- _ACTION ITEM_
Consider the records below. How many of their lines include the word "formation"? State the number and nothing else.

┄┄┄┄┄┄

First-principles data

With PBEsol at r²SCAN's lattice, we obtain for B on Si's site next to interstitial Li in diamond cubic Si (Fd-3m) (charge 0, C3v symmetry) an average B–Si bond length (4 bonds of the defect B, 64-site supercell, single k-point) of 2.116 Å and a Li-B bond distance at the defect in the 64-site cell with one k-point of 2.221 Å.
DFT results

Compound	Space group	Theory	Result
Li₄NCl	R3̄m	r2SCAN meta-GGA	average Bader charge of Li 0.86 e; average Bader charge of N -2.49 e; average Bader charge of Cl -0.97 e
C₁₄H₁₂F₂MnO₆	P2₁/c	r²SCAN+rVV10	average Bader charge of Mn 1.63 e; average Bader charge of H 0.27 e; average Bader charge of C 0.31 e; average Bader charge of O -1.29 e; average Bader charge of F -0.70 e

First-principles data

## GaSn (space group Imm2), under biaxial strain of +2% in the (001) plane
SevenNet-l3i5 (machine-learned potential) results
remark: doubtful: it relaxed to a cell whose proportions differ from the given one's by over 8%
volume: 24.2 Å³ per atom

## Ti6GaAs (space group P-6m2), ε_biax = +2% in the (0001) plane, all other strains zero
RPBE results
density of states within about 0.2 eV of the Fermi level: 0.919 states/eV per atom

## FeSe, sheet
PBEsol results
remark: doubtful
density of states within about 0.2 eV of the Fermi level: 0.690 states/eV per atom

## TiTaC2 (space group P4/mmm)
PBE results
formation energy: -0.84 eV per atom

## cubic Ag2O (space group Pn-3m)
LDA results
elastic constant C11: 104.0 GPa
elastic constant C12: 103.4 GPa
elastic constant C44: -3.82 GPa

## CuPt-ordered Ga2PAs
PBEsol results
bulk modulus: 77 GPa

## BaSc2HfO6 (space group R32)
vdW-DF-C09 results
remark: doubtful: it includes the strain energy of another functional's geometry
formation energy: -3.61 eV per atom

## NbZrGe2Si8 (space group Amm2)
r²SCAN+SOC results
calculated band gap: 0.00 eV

┄┄┄┄┄┄

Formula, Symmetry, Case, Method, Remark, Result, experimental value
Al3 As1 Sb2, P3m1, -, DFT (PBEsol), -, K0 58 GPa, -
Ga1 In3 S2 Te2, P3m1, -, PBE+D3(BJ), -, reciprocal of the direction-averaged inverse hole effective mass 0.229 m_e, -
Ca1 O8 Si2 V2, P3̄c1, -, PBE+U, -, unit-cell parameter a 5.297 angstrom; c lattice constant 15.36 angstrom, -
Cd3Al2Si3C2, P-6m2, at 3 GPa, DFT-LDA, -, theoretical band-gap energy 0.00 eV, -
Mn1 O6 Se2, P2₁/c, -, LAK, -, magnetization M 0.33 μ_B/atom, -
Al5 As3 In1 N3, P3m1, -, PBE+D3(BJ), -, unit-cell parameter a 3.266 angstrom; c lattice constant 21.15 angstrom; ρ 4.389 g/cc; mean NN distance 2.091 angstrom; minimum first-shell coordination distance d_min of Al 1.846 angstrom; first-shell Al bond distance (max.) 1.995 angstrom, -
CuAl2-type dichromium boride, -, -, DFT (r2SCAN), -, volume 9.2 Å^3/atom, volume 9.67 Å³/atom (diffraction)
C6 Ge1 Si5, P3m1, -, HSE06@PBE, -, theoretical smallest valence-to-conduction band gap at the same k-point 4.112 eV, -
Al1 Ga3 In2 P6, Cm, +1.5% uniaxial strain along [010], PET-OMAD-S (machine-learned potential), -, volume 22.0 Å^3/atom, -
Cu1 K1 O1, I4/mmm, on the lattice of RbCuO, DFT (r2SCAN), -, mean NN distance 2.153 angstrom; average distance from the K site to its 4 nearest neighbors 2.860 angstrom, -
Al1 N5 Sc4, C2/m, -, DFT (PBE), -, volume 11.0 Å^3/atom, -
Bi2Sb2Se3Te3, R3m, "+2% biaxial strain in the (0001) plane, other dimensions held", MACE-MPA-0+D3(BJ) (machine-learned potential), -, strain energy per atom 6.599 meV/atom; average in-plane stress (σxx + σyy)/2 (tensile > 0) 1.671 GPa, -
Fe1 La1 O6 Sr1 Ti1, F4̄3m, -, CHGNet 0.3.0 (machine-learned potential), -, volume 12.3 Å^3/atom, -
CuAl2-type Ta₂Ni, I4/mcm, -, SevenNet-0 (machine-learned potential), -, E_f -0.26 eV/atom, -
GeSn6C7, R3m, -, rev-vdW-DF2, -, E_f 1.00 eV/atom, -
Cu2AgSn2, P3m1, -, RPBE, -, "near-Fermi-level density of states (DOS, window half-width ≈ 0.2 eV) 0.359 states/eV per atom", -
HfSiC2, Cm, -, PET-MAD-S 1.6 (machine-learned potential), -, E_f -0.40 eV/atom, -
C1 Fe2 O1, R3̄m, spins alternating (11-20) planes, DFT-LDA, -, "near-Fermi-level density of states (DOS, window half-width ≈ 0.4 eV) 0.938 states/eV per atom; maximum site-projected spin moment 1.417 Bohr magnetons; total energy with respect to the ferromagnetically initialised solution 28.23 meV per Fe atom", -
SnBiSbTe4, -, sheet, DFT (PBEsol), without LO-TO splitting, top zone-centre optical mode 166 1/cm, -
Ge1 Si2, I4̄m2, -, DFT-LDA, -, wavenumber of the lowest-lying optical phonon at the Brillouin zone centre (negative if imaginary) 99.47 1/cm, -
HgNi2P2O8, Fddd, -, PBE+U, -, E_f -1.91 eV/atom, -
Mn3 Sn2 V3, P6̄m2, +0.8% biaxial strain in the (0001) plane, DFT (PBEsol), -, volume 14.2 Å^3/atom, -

┄┄┄┄┄┄

- _RESPONSE_
2